“Although the discussions over revising the EB5 visa programme have been long due, investors continue to apply as EB5 Visa offers an attractive path to permanent residency in the United States,” Jeff DeCicco, CEO and Chief Compliance Officer of CanAm Investor Services, told IANS in an e-mail interview.
Stating that the current US administration is “very active” in reforming immigration laws, DeCicco said: “While it is highly unlikely the programme will be done away with, there is a high likelihood that the investment amount will be increased. In our opinion, the said increase will not be effective immediately. We feel Congress will give a 30 to 60 days’ notice prior to implementing the new laws.”

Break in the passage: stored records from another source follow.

Relaxed structures: CdSbSe2I

One point defect at a time was put into CdSbSe2I: Cd-on-Sb antisite; I vacancy. The perfect cell has 30 atoms. Its lattice was held, and the atoms relaxed.

CdSbSe2I (C2/m), relaxed in r2SCAN:
{"group": "C2/m", "cell": {"a": 13.751, "b": 4.138, "c": 10.452, "beta": 91.64}, "sites": [["Cd", "2a", 0, 0, 0], ["Cd", "2c", 0, 0, 0.5], ["I", "4i", 0.1356, 0.5, 0.42], ["Sb", "4i", 0.2081, 0.5, 0.8232], ["Se", "4i", 0.0821, 0, 0.7626], ["Se", "4i", 0.1431, 0.5, 0.0545]]}

CdSbSe2I (C2/m), relaxed in r2SCAN+rVV10:
{"group": "C2/m", "cell": {"a": 13.576, "b": 4.126, "c": 10.267, "beta": 91.59}, "sites": [["Cd", "2a", 0, 0, 0], ["Cd", "2c", 0, 0, 0.5], ["I", "4i", 0.1379, 0.5, 0.4192], ["Sb", "4i", 0.211, 0.5, 0.8194], ["Se", "4i", 0.0821, 0, 0.7602], ["Se", "4i", 0.1438, 0.5, 0.0554]]}

A neutral Cd-on-Sb antisite in CdSbSe2I (C2/m), 30-atom cell, relaxed in r2SCAN:
30
Lattice="6.8755 -6.2076 -0.0242 -6.8755 -6.2076 0.0242 0.2617 0 -10.4489" pbc="T T T"
Cd 0.217 -8.257 -10.431
Cd 0.217 -4.158 -10.431
Cd 0.261 0 -10.426
Se 2.115 -6.208 -9.884
Se 2.243 -10.413 -9.804
Se 2.243 -2.002 -9.804
Cd -2.639 -6.208 -8.823
Sb 4.246 -8.297 -8.576
Sb 4.246 -4.118 -8.576
Se -1.019 -8.297 -7.968
Se 5.94 -6.208 -7.964
Se -1.019 -4.118 -7.968
I 2.034 -10.365 -6.045
I 2.04 -6.208 -6.045
I 2.034 -2.05 -6.045
Cd 0.116 -8.291 -5.32
Cd 0.116 -4.125 -5.32
Cd -6.741 -6.208 -5.179
I -1.745 -6.208 -4.524
I -1.729 -10.348 -4.323
I -1.729 -2.068 -4.323
Se 1.205 -8.332 -2.469
Se 1.205 -4.083 -2.469
Se -5.636 -6.208 -2.426
Sb 2.828 -6.208 -1.844
Sb -3.913 -8.238 -1.742
Sb -3.913 -4.178 -1.742
Se -1.84 -6.208 -0.826
Se -1.97 -10.361 -0.545
Se -1.97 -2.054 -0.545

A neutral Cd-on-Sb antisite in CdSbSe2I (C2/m), 30-atom cell, relaxed in PBEsol:
30
Lattice="6.7344 -6.178 -0.0058 -6.7344 -6.178 0.0058 0.2297 0 -10.0489" pbc="T T T"
Cd 0.213 -8.221 -10.001
Cd 6.942 -6.178 -10.043
Cd 0.213 -4.135 -10.001
Se 2.18 -10.342 -9.417
Se 2.132 -6.178 -9.449
Se 2.18 -2.014 -9.417
Cd -2.715 -6.178 -8.496
Sb 4.026 -8.263 -8.171
Sb 4.026 -4.093 -8.171
Se -1.066 -8.181 -7.62
Se 5.769 -6.178 -7.607
Se -1.066 -4.175 -7.62
I 2.01 -10.32 -5.84
I 2.04 -6.178 -5.801
I 2.01 -2.036 -5.84
Cd 0.125 -8.253 -5.09
Cd 0.125 -4.103 -5.09
Cd 6.836 -6.178 -5.002
I -1.761 -6.178 -4.261
I -1.771 -10.282 -4.163
I -1.771 -2.074 -4.163
Se 1.19 -8.269 -2.405
Se -5.525 -6.178 -2.39
Se 1.19 -4.087 -2.405
Sb -3.767 -8.236 -1.788
Sb 2.901 -6.178 -1.819
Sb -3.767 -4.12 -1.788
Se -1.761 -6.178 -0.862
Se -1.939 -10.297 -0.551
Se -1.939 -2.059 -0.551

A neutral Cd-on-Sb antisite in CdSbSe2I (C2/m), 30-atom cell, relaxed in r2SCAN+rVV10:
30
Lattice="6.788 -6.1886 -0.0204 -6.788 -6.1886 0.0204 0.2532 0 -10.2641" pbc="T T T"
Cd 7.033 -6.189 -10.274
Cd 0.227 -8.242 -10.23
Cd 0.227 -4.135 -10.23
Se 2.108 -6.189 -9.704
Se 2.213 -10.374 -9.634
Se 2.213 -2.003 -9.634
Cd -2.652 -6.189 -8.605
Sb 4.15 -8.276 -8.391
Sb 4.15 -4.102 -8.391
Se -1.011 -8.259 -7.793
Se 5.858 -6.189 -7.801
Se -1.011 -4.118 -7.793
I 2.032 -10.34 -5.964
I 2.031 -6.189 -5.953
I 2.032 -2.037 -5.964
Cd 0.124 -8.267 -5.192
Cd 0.124 -4.111 -5.192
Cd 6.913 -6.189 -5.131
I -1.763 -6.189 -4.418
I -1.753 -10.315 -4.25
I -1.753 -2.063 -4.25
Se 1.183 -8.303 -2.454
Se 1.183 -4.074 -2.454
Se -5.569 -6.189 -2.419
Sb 2.825 -6.189 -1.859
Sb -3.822 -8.212 -1.762
Sb -3.822 -4.166 -1.762
Se -1.822 -6.189 -0.802
Se -1.949 -10.324 -0.547
Se -1.949 -2.053 -0.547

A neutral I vacancy in CdSbSe2I (C2/m), 30-atom cell, relaxed in r2SCAN:
29
Lattice="6.8755 -6.2076 -0.0242 -6.8755 -6.2076 0.0242 0.2617 0 -10.4489" pbc="T T T"
Cd 7.084 -6.208 -10.46
Cd 0.234 -8.272 -10.412
Cd 0.234 -4.143 -10.412
Se 2.192 -10.358 -9.941
Se 2.177 -6.208 -9.92
Se 2.192 -2.057 -9.941
Sb -2.634 -6.208 -8.659
Sb 4.286 -8.285 -8.572
Sb 4.286 -4.13 -8.572
Se -0.942 -8.276 -7.877
Se 5.956 -6.208 -7.909
Se -0.942 -4.139 -7.877
I 2.222 -10.473 -6.032
I 1.846 -6.208 -5.984
I 2.222 -1.943 -6.032
Cd 0.315 -8.514 -5.297
Cd 6.986 -6.208 -5.272
Cd 0.315 -3.901 -5.297
I -1.728 -10.271 -4.367
I -1.728 -2.144 -4.367
Se 1.116 -8.229 -2.535
Se -5.77 -6.208 -2.505
Se 1.116 -4.186 -2.535
Sb -4.134 -8.274 -1.919
Sb 2.8 -6.208 -1.898
Sb -4.134 -4.142 -1.919
Se -1.877 -6.208 -0.574
Se -1.907 -10.336 -0.5
Se -1.907 -2.079 -0.5

A neutral I vacancy in CdSbSe2I (C2/m), 30-atom cell, relaxed in PBEsol:
29
Lattice="6.7344 -6.178 -0.0058 -6.7344 -6.178 0.0058 0.2297 0 -10.0489" pbc="T T T"
Cd 0.181 -8.219 -10.031
Cd 0.181 -4.137 -10.031
Se 2.13 -10.297 -9.49
Se 2.13 -6.178 -9.477
Se 2.13 -2.059 -9.49
Sb -2.736 -6.178 -8.299
Sb 4.033 -8.242 -8.183
Sb 4.033 -4.114 -8.183
Se -0.979 -8.234 -7.565
Se 5.766 -6.178 -7.587
Se -0.979 -4.122 -7.565
I -4.507 -8.09 -5.776
I 1.901 -6.178 -5.796
I -4.507 -4.266 -5.776
Cd 0.318 -8.468 -5.121
Cd 0.318 -3.888 -5.121
Cd 6.817 -6.178 -5.037
I -1.745 -10.23 -4.174
I -1.745 -2.126 -4.174
Se 1.13 -8.189 -2.456
Se 1.13 -4.167 -2.456
Se -5.601 -6.178 -2.431
Sb -3.917 -8.254 -1.874
Sb -3.917 -4.102 -1.874
Sb 2.893 -6.178 -1.843
Se -1.9 -6.178 -0.635
Se -1.937 -10.285 -0.547
Se -1.937 -2.071 -0.547
Cd 6.659 -6.178 -0.014

A neutral I vacancy in CdSbSe2I (C2/m), 30-atom cell, relaxed in r2SCAN+rVV10:
29
Lattice="6.788 -6.1886 -0.0204 -6.788 -6.1886 0.0204 0.2532 0 -10.2641" pbc="T T T"
Cd 6.976 -6.189 -10.278
Cd 0.221 -8.245 -10.232
Cd 0.221 -4.133 -10.232
Se 2.164 -10.324 -9.746
Se 2.157 -6.189 -9.724
Se 2.164 -2.053 -9.746
Sb -2.65 -6.189 -8.489
Sb 4.173 -8.26 -8.389
Sb 4.173 -4.118 -8.389
Se 5.863 -6.189 -7.759
Se -0.937 -8.251 -7.724
Se -0.937 -4.126 -7.724
I 2.22 -10.447 -5.916
I 1.892 -6.189 -5.908
I 2.22 -1.931 -5.916
Cd 0.314 -8.471 -5.206
Cd 6.887 -6.189 -5.169
Cd 0.314 -3.906 -5.206
I -1.735 -10.246 -4.272
I -1.735 -2.131 -4.272
Se 1.106 -8.195 -2.505
Se -5.689 -6.189 -2.472
Se 1.106 -4.182 -2.505
Sb -4.035 -8.25 -1.911
Sb 2.823 -6.189 -1.884
Sb -4.035 -4.128 -1.911
Se -1.876 -6.189 -0.597
Se -1.914 -10.3 -0.513
Se -1.914 -2.077 -0.513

Introduced by the US Congress in 1990, the EB5 visa programme allows an individual to invest $500,000 in either of two Targeted Employment Areas (TEAs) — a high unemployment area in a US metropolis or a rural area outside of a metro — or $1 million in a non-TEA area that can create 10 or more jobs and get US citizenship in a shorter time than H1-B visa holders.
With US President Donald Trump calling for stricter norms for issuance of H1-B visas, largely availed by Indian IT firms, the EB5 visa has been in demand for the shorter route to citizenship it offers.

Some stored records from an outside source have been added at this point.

Relaxed structures from a DFT study of interstitial Zn in B4C (Cm)

They can include metastable forms and reference structures, such as a clean host or a free molecule. Learned potentials proposed many of the starting structures, and made any amorphous part.

A periodic cell (B96C24Zn, charge -4), relaxed in DD-RSH-CAM:
121
Lattice="-4.8622 0 8.8409 -8.7521 -5.594 -0.0004 8.7521 -5.594 0.0004" pbc="T T T"
C -7.028 -5.607 0.007
B -0.003 -0.01 0.023
B 0.963 -7.061 0.43
B 0.883 -9.769 0.539
B -3.485 -6.948 0.516
B 5.263 -6.93 0.481
B -3.473 -4.194 0.503
B 0.91 -4.16 0.512
B 5.272 -4.227 0.487
B 0.868 -1.457 0.562
B 2.461 -6.496 1.227
B -1.981 -9.297 1.336
B -1.96 -7.509 1.33
B -0.464 -6.555 1.338
B 2.436 -4.687 1.288
B -1.974 -3.669 1.346
B -1.99 -1.887 1.341
B -0.561 -10.286 1.442
B -4.943 -7.497 1.422
B 3.837 -7.46 1.363
B -6.389 -6.533 1.393
B -6.378 -4.719 1.362
B -0.481 -4.72 1.366
B -4.961 -3.677 1.393
B 3.835 -3.701 1.394
B -0.574 -0.911 1.452
B 1.116 -7.117 2.14
B -3.442 -6.98 2.236
B 5.301 -6.943 2.246
B -3.485 -4.171 2.23
B 5.331 -4.207 2.249
B -7.814 -4.183 2.306
B 1.043 -4.204 2.253
B 0.88 -1.502 2.351
B 1.939 -5.634 2.702
B -2.53 -8.397 2.795
B 0.264 -5.783 2.803
B -6.929 -5.623 2.822
B -2.58 -2.723 2.83
B -4.35 -8.384 2.889
B -8.737 -5.6 2.927
C -3.468 -5.585 2.93
B -4.376 -2.769 2.879
C 1.041 -8.41 3.067
C 5.455 -5.571 3.09
Zn -1.559 -5.091 3.236
C 0.92 -2.912 3.177
B 4.123 -5.578 3.584
B -0.262 -7.916 3.714
B -4.546 -5.6 3.915
B -0.44 -3.365 3.893
C -1.654 -8.435 4.105
C -0.31 -6.452 4.14
C -6.01 -5.583 4.117
C 2.785 -5.591 4.079
C -1.734 -2.611 4.146
B -2.458 -11.142 4.448
C -5.101 -8.373 4.393
B 1.915 -8.377 4.399
C -9.469 -5.551 4.417
C -5.1 -2.777 4.394
B 1.892 -2.805 4.422
B -3.031 -5.635 4.547
B -1.706 -6.998 4.833
B -1.596 -9.728 4.942
B 2.814 -6.956 4.944
B 2.79 -4.216 4.944
B -5.965 -6.944 4.954
B -5.971 -4.22 4.955
B -1.622 -3.945 5.006
B -1.585 -1.339 4.956
B 0.04 -6.383 5.687
B -4.456 -9.283 5.771
B -4.444 -7.509 5.802
B -8.82 -6.455 5.771
B -8.828 -4.656 5.764
B -0.091 -4.474 5.793
B -4.456 -3.649 5.798
B -4.434 -1.872 5.778
B -3.023 -10.248 5.879
B -7.385 -7.457 5.864
B 1.387 -7.439 5.908
B -3.032 -6.553 5.93
B -3.049 -4.577 5.877
B -7.399 -3.663 5.861
B 1.366 -3.654 5.915
B -3.014 -0.86 5.888
B -1.463 -6.966 6.623
B -1.497 -9.726 6.696
B -10.246 -6.966 6.705
B -5.869 -6.959 6.698
B 2.901 -6.951 6.7
B -5.875 -4.193 6.696
B 2.882 -4.215 6.702
B -1.527 -4.102 6.721
B -0.603 -5.517 7.123
B -5.001 -8.404 7.22
B -9.374 -5.555 7.217
B -5 -2.774 7.226
B -6.77 -8.378 7.343
B -2.395 -5.558 7.294
B -6.776 -2.77 7.331
B -11.171 -5.569 7.355
C -1.31 -8.335 7.483
C -5.713 -5.577 7.513
C 3.034 -5.587 7.531
C -1.357 -2.719 7.553
B -2.672 -8.366 7.878
B 1.646 -5.597 7.863
B -7.054 -5.573 7.996
B -2.701 -2.821 7.979
C 0.337 -5.576 8.448
C -3.992 -8.442 8.453
C -8.401 -5.573 8.493
C -4.039 -2.796 8.501
B -9.218 -8.373 8.831
C -7.493 -8.387 8.812
B -0.471 -8.36 8.803
B -4.782 -5.607 8.784
C -3.058 -5.608 8.757
C -7.504 -2.754 8.797

A periodic cell (B96C24Zn, charge -1, net moment 1 μB), relaxed in HSE06:
121
Lattice="-4.8622 0 8.8409 -8.7521 -5.594 -0.0004 8.7521 -5.594 0.0004" pbc="T T T"
B 4.387 -8.353 0.009
B -0.01 -5.613 0.025
Zn -5.433 -5.17 0.072
B -3.49 -6.987 0.518
B 0.865 -7.013 0.544
B 5.253 -6.924 0.526
B -3.441 -4.177 0.536
B 0.859 -4.214 0.528
B 5.234 -4.205 0.504
B 0.873 -9.689 0.582
B 0.705 -1.575 0.552
B -2.007 -9.28 1.333
B -1.999 -7.491 1.35
B -6.397 -6.508 1.333
B 2.371 -4.699 1.349
B -1.968 -3.677 1.349
B -1.982 -1.864 1.334
B -0.576 -10.232 1.437
B 3.822 -7.444 1.449
B 2.373 -6.489 1.361
B 3.792 -3.697 1.422
B -0.585 -0.847 1.407
B -4.954 -7.485 1.459
B -0.575 -6.5 1.462
B -0.567 -4.698 1.452
B -4.932 -3.613 1.545
B -6.439 -4.481 1.554
B 5.313 -4.199 2.246
B 0.875 -9.692 2.325
B -3.434 -6.958 2.272
B 0.94 -7 2.295
B 5.342 -6.94 2.267
B -3.401 -4.191 2.287
B 0.947 -4.174 2.28
B 0.952 -1.407 2.26
B -2.566 -8.38 2.785
B -6.964 -5.551 2.811
B 1.82 -5.587 2.805
B -2.526 -2.773 2.783
B -4.347 -8.39 2.904
B 0.021 -5.588 2.929
B -8.733 -5.546 2.891
B -4.305 -2.751 2.942
C -3.303 -5.576 3.1
C 5.459 -5.566 3.062
C 1.11 -2.788 3.093
C 1.065 -8.328 3.159
B -0.235 -2.815 3.533
B -0.283 -8.398 3.578
B -4.657 -5.589 3.567
B 4.119 -5.579 3.561
C -1.572 -2.822 4.046
C -1.628 -8.38 4.076
C -5.99 -5.599 4.089
C 2.786 -5.593 4.088
C -9.437 -5.573 4.343
B -6.786 -8.397 4.41
C -5.064 -8.39 4.4
B 1.963 -8.373 4.436
B -2.433 -5.593 4.435
C -0.706 -5.594 4.417
B 6.349 -5.591 4.354
C -5.062 -2.789 4.412
B -1.501 -1.442 4.849
B -1.561 -9.746 4.911
B -5.916 -6.961 4.94
B -5.921 -4.227 4.941
B 2.83 -4.233 4.948
B -1.56 -7.031 4.957
B 2.84 -6.948 4.964
B -1.563 -4.157 4.959
B -8.755 -6.499 5.669
B -8.786 -4.676 5.709
B -2.955 -0.951 5.713
B -2.996 -10.302 5.793
B -4.422 -9.295 5.765
B -7.352 -7.485 5.821
B -4.416 -7.496 5.767
B -0.053 -6.491 5.783
B -0.068 -4.684 5.782
B -7.364 -3.687 5.845
B -4.42 -3.706 5.776
B 1.378 -3.705 5.848
B -4.402 -1.917 5.764
B 1.391 -7.466 5.864
B -2.998 -6.499 5.866
B -3 -4.688 5.865
B -1.388 -1.482 6.558
B -1.488 -9.775 6.654
B -5.86 -6.972 6.684
B -1.494 -7.02 6.712
B 2.915 -6.961 6.71
B -5.858 -4.214 6.69
B 2.896 -4.219 6.694
B -1.52 -4.143 6.729
B -11.169 -5.734 7.114
B -9.3 -5.632 7.072
B -4.995 -8.38 7.218
B -0.609 -5.581 7.22
B -4.974 -2.814 7.243
B -6.789 -8.389 7.312
B -2.411 -5.588 7.344
B -6.772 -2.785 7.32
C -1.403 -8.413 7.546
C -5.712 -5.598 7.516
C 3.056 -5.583 7.522
C -1.462 -2.756 7.499
B -7.052 -5.581 7.962
B -2.756 -8.447 8.09
B 1.737 -5.571 8.068
B -2.829 -2.308 8.081
C -11.819 -6.401 8.415
C -4.104 -8.334 8.527
C -8.384 -5.603 8.482
C 0.358 -5.574 8.5
C -4.119 -2.922 8.571
C -7.529 -8.381 8.802
B -13.44 -5.587 8.776
C -3.137 -5.598 8.839
C -7.498 -2.773 8.814
B -0.552 -2.782 8.806

A periodic cell (B96C24Zn, charge -1, net moment 1 μB), relaxed in DD-RSH-CAM:
121
Lattice="-4.8622 0 8.8409 -8.7521 -5.594 -0.0004 8.7521 -5.594 0.0004" pbc="T T T"
B 4.388 -8.354 0.009
B -0.01 -5.614 0.024
Zn -5.432 -5.15 0.066
B -3.489 -6.985 0.515
B 0.861 -7.015 0.545
B 5.256 -6.922 0.525
B -3.44 -4.18 0.536
B 0.862 -4.215 0.527
B 5.23 -4.206 0.505
B 0.702 -1.576 0.549
B 0.877 -9.688 0.581
B -2.009 -9.282 1.332
B -1.997 -7.492 1.348
B -6.4 -6.509 1.33
B 2.373 -4.701 1.349
B -1.979 -1.867 1.333
B -0.576 -10.229 1.435
B 3.824 -7.44 1.448
B 2.371 -6.493 1.362
B -1.968 -3.679 1.35
B 3.788 -3.694 1.423
B -0.588 -0.845 1.406
B -4.954 -7.479 1.456
B -0.577 -6.499 1.463
B -0.566 -4.696 1.452
B -6.439 -4.481 1.56
B -4.933 -3.609 1.55
B 5.311 -4.198 2.248
B 0.874 -9.691 2.327
B -3.431 -6.955 2.271
B 0.938 -7.001 2.297
B 5.346 -6.938 2.267
B -3.402 -4.192 2.289
B 0.951 -4.173 2.281
B 0.949 -1.408 2.259
B -2.566 -8.379 2.786
B -6.966 -5.553 2.813
B 1.82 -5.589 2.807
B -2.525 -2.773 2.785
B -4.348 -8.386 2.905
B 0.021 -5.587 2.932
B -8.736 -5.545 2.891
B -4.305 -2.748 2.945
C -3.301 -5.575 3.101
C 5.46 -5.564 3.062
C 1.111 -2.787 3.092
C 1.065 -8.327 3.161
B -0.234 -2.817 3.534
B -0.283 -8.398 3.58
B -4.656 -5.589 3.565
B 4.12 -5.579 3.562
C -1.572 -2.824 4.045
C -1.628 -8.382 4.075
C -5.99 -5.6 4.087
C 2.786 -5.594 4.088
C -9.438 -5.575 4.339
B -6.785 -8.398 4.409
C -5.064 -8.393 4.398
B 1.963 -8.372 4.435
B -2.434 -5.594 4.434
C -0.707 -5.598 4.416
B 6.349 -5.592 4.352
C -5.062 -2.792 4.411
B -1.504 -1.445 4.848
B -1.56 -9.746 4.91
B -5.914 -6.961 4.937
B -5.924 -4.229 4.941
B 2.827 -4.236 4.949
B -1.565 -7.034 4.959
B 2.843 -6.947 4.964
B -1.561 -4.157 4.959
B -8.757 -6.503 5.667
B -8.784 -4.679 5.707
B -2.957 -0.951 5.713
B -2.995 -10.3 5.792
B -4.423 -9.298 5.766
B -7.35 -7.482 5.82
B -4.415 -7.498 5.765
B -0.055 -6.496 5.784
B -0.066 -4.688 5.781
B -7.367 -3.685 5.846
B -4.421 -3.708 5.777
B 1.375 -3.704 5.849
B -4.401 -1.919 5.765
B 1.392 -7.462 5.864
B -3.001 -6.497 5.867
B -3 -4.684 5.865
B -1.39 -1.485 6.558
B -1.484 -9.775 6.653
B -5.856 -6.97 6.683
B -1.497 -7.021 6.715
B 2.917 -6.959 6.711
B -5.86 -4.215 6.692
B 2.894 -4.22 6.696
B -1.517 -4.141 6.73
B -11.172 -5.736 7.115
B -9.297 -5.635 7.071
B -4.995 -8.38 7.219
B -0.609 -5.582 7.222
B -4.974 -2.815 7.246
B -6.79 -8.386 7.314
B -2.412 -5.585 7.347
B -6.773 -2.782 7.322
C -1.402 -8.415 7.547
C -5.708 -5.598 7.515
C 3.057 -5.582 7.523
C -1.463 -2.757 7.5
B -7.048 -5.58 7.96
B -2.756 -8.445 8.088
B 1.738 -5.569 8.07
B -2.83 -2.308 8.082
C -11.816 -6.401 8.417
C -4.104 -8.334 8.527
C -8.38 -5.604 8.479
C 0.357 -5.574 8.5
C -4.118 -2.925 8.572
C -7.53 -8.384 8.799
B -13.438 -5.586 8.772
C -3.137 -5.602 8.838
C -7.497 -2.776 8.813
B -0.553 -2.781 8.805

A periodic cell (B96C24Zn, charge -1, net moment 1 μB), relaxed in r2SCAN with forces of up to 0.16 eV/Å left:
121
Lattice="-4.8622 0 8.8409 -8.7521 -5.594 -0.0004 8.7521 -5.594 0.0004" pbc="T T T"
B 4.388 -8.35 0.007
B -0.015 -5.616 0.026
Zn -5.436 -5.17 0.072
B -3.489 -6.987 0.517
B 0.864 -7.016 0.545
B 5.254 -6.92 0.525
B -3.444 -4.179 0.537
B 0.856 -4.216 0.529
B 5.232 -4.207 0.505
B 0.871 -9.687 0.582
B 0.704 -1.576 0.552
B -2.005 -9.281 1.332
B -6.392 -6.509 1.338
B -1.966 -3.678 1.349
B -1.978 -1.864 1.335
B -0.578 -10.233 1.436
B -1.996 -7.489 1.35
B 3.822 -7.443 1.446
B 2.375 -6.49 1.363
B 2.373 -4.697 1.35
B 3.789 -3.697 1.421
B -0.586 -0.848 1.409
B -4.954 -7.485 1.458
B -0.576 -6.503 1.464
B -0.571 -4.701 1.454
B -4.933 -3.613 1.541
B -6.436 -4.479 1.554
B 5.312 -4.199 2.247
B 0.874 -9.693 2.324
B -3.434 -6.957 2.271
B 0.94 -7.001 2.296
B 5.342 -6.94 2.266
B -3.403 -4.191 2.287
B 0.945 -4.176 2.282
B 0.952 -1.408 2.26
B -2.565 -8.379 2.785
B -6.961 -5.553 2.81
B 1.82 -5.588 2.807
B -2.527 -2.774 2.784
B -4.348 -8.389 2.902
B 0.02 -5.591 2.928
B -8.732 -5.547 2.888
B -4.306 -2.75 2.94
C -3.304 -5.576 3.1
C 5.457 -5.565 3.063
C 1.107 -2.789 3.092
C 1.064 -8.329 3.16
B -0.235 -2.817 3.536
B -0.282 -8.399 3.582
B -4.654 -5.589 3.57
B 4.12 -5.58 3.563
C -1.571 -2.823 4.045
C -1.625 -8.381 4.075
C -5.986 -5.599 4.088
C 2.788 -5.593 4.087
C -9.433 -5.572 4.339
B -6.787 -8.397 4.41
C -5.061 -8.39 4.396
B 1.963 -8.371 4.435
B -2.434 -5.594 4.434
C -0.702 -5.596 4.414
B 6.349 -5.589 4.353
C -5.058 -2.789 4.41
B -1.502 -1.443 4.848
B -1.559 -9.744 4.912
B -5.915 -6.96 4.939
B -5.921 -4.227 4.941
B 2.829 -4.235 4.949
B -1.562 -7.033 4.959
B 2.842 -6.945 4.966
B -1.561 -4.157 4.959
B -8.753 -6.5 5.67
B -8.782 -4.675 5.712
B -2.956 -0.951 5.71
B -2.995 -10.299 5.793
B -4.419 -9.295 5.767
B -7.353 -7.484 5.821
B -4.414 -7.495 5.768
B -0.05 -6.494 5.786
B -0.064 -4.685 5.785
B -7.365 -3.686 5.845
B -4.417 -3.706 5.78
B 1.376 -3.705 5.848
B -4.399 -1.916 5.769
B 1.392 -7.464 5.863
B -2.999 -6.499 5.865
B -3.001 -4.686 5.864
B -1.387 -1.485 6.557
B -1.485 -9.773 6.654
B -5.86 -6.971 6.684
B -1.496 -7.019 6.713
B 2.915 -6.96 6.712
B -5.86 -4.214 6.691
B 2.895 -4.219 6.695
B -1.519 -4.143 6.729
B -11.169 -5.734 7.113
B -9.302 -5.633 7.073
B -4.995 -8.38 7.218
B -0.611 -5.582 7.221
B -4.976 -2.815 7.246
B -6.79 -8.389 7.31
B -2.413 -5.586 7.343
B -6.774 -2.783 7.318
C -1.404 -8.412 7.546
C -5.716 -5.598 7.516
C 3.054 -5.583 7.524
C -1.469 -2.758 7.502
B -7.055 -5.579 7.964
B -2.755 -8.448 8.088
B 1.734 -5.57 8.064
B -2.834 -2.304 8.083
C -11.822 -6.394 8.415
C -4.102 -8.335 8.526
C -8.384 -5.605 8.484
C 0.36 -5.573 8.498
C -4.12 -2.926 8.572
C -7.527 -8.382 8.797
B -13.44 -5.584 8.777
C -3.135 -5.599 8.835
C -7.495 -2.775 8.81
B -0.555 -2.783 8.805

A private member’s bill was also introduced earlier this year in the US Congress by Democrat Zoe Lofgren which seeks to increase the minimum salary of an H1-B visa holder to a whopping $130,000 from the current minimum of $60,000.

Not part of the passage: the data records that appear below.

Relaxed structures from a DFT study of gaseous SiHBrI; name: bromoiodosilyl radical

They can include metastable forms and fragments. An ion may have rearranged or come apart. Learned potentials proposed many of the starting structures.

The neutral form of SiHBrI (1 Br, 1 H, 1 I and 1 Si atoms, doublet), relaxed in ωB97X-D3(BJ):
4
pbc="F F F"
Si -0.338 -0.098 -0.424
H 0.75 -0.885 -1.059
Br 0.354 1.993 -0.281
I -0.766 -1.01 1.764

The cation of SiHBrI (1 Br, 1 H, 1 I and 1 Si atoms, charge +1, singlet), relaxed in ωB97X-D3(BJ):
4
pbc="F F F"
Si 0.041 -0.064 -0.151
H 0.284 -0.803 -1.395
Br 0.929 1.836 0.031
I -1.254 -0.968 1.514

The anion of SiHBrI (1 Br, 1 H, 1 I and 1 Si atoms, charge -1, singlet), relaxed in ωB97X-D3(BJ):
4
pbc="F F F"
Si -0.426 -0.24 -0.724
H 1.008 -0.749 -0.693
Br 0.233 2.003 -0.307
I -0.816 -1.013 1.723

At the same time, the EB5 visa programme has also come under controversy with critics saying that it puts up US citizenship for sale. However, the US Congress in September this year extended the scheme by three months.
Stating that authorisation for the EB5 programme has been carried on a temporary basis on Congressional spending bills since September 2015, Rogelio Caceres of LCR Capital said that key figures in the US Senate, Senate Judiciary Committee Chairman Charles Grassley and Senate Majority Whip John Cornyn, have been negotiating an EB5 reform bill “in good faith and have made considerable progress”.
“Based on discussions with our team in Washington, D.C., it is very possible that the principal negotiators will come to an agreement in principle in December, which, along with reforms, will likely provide the programme with a five-year reauthorisation,” Caceres said.
Asked what it would mean for Indian applicants in case the EB5 visa scheme gets extended, Mark Davies of Davis and Associates LLC said that Indian applicants needed to be very mindful of two issues looming over the EB5 scheme: A likely price increase and retrogression.
“While most commentators believe the December 8 is a ‘red herring’, combined with these two issues make it highly desirable for Indian investors to make their EB5 move quickly,” Davies said.
Asked about the demographic profile of Indians applying for the EB5 visa, he mentioned students studying in the US, workers on H1B visas already in the US, business owners looking to expand into the US and families looking to relocate to the US.
According to DeCicco, the Trump administration has brought all visas under hard scrutiny.
“They have implemented tougher regulations on immigration and have increased the screening process of applicants under each category,” he said.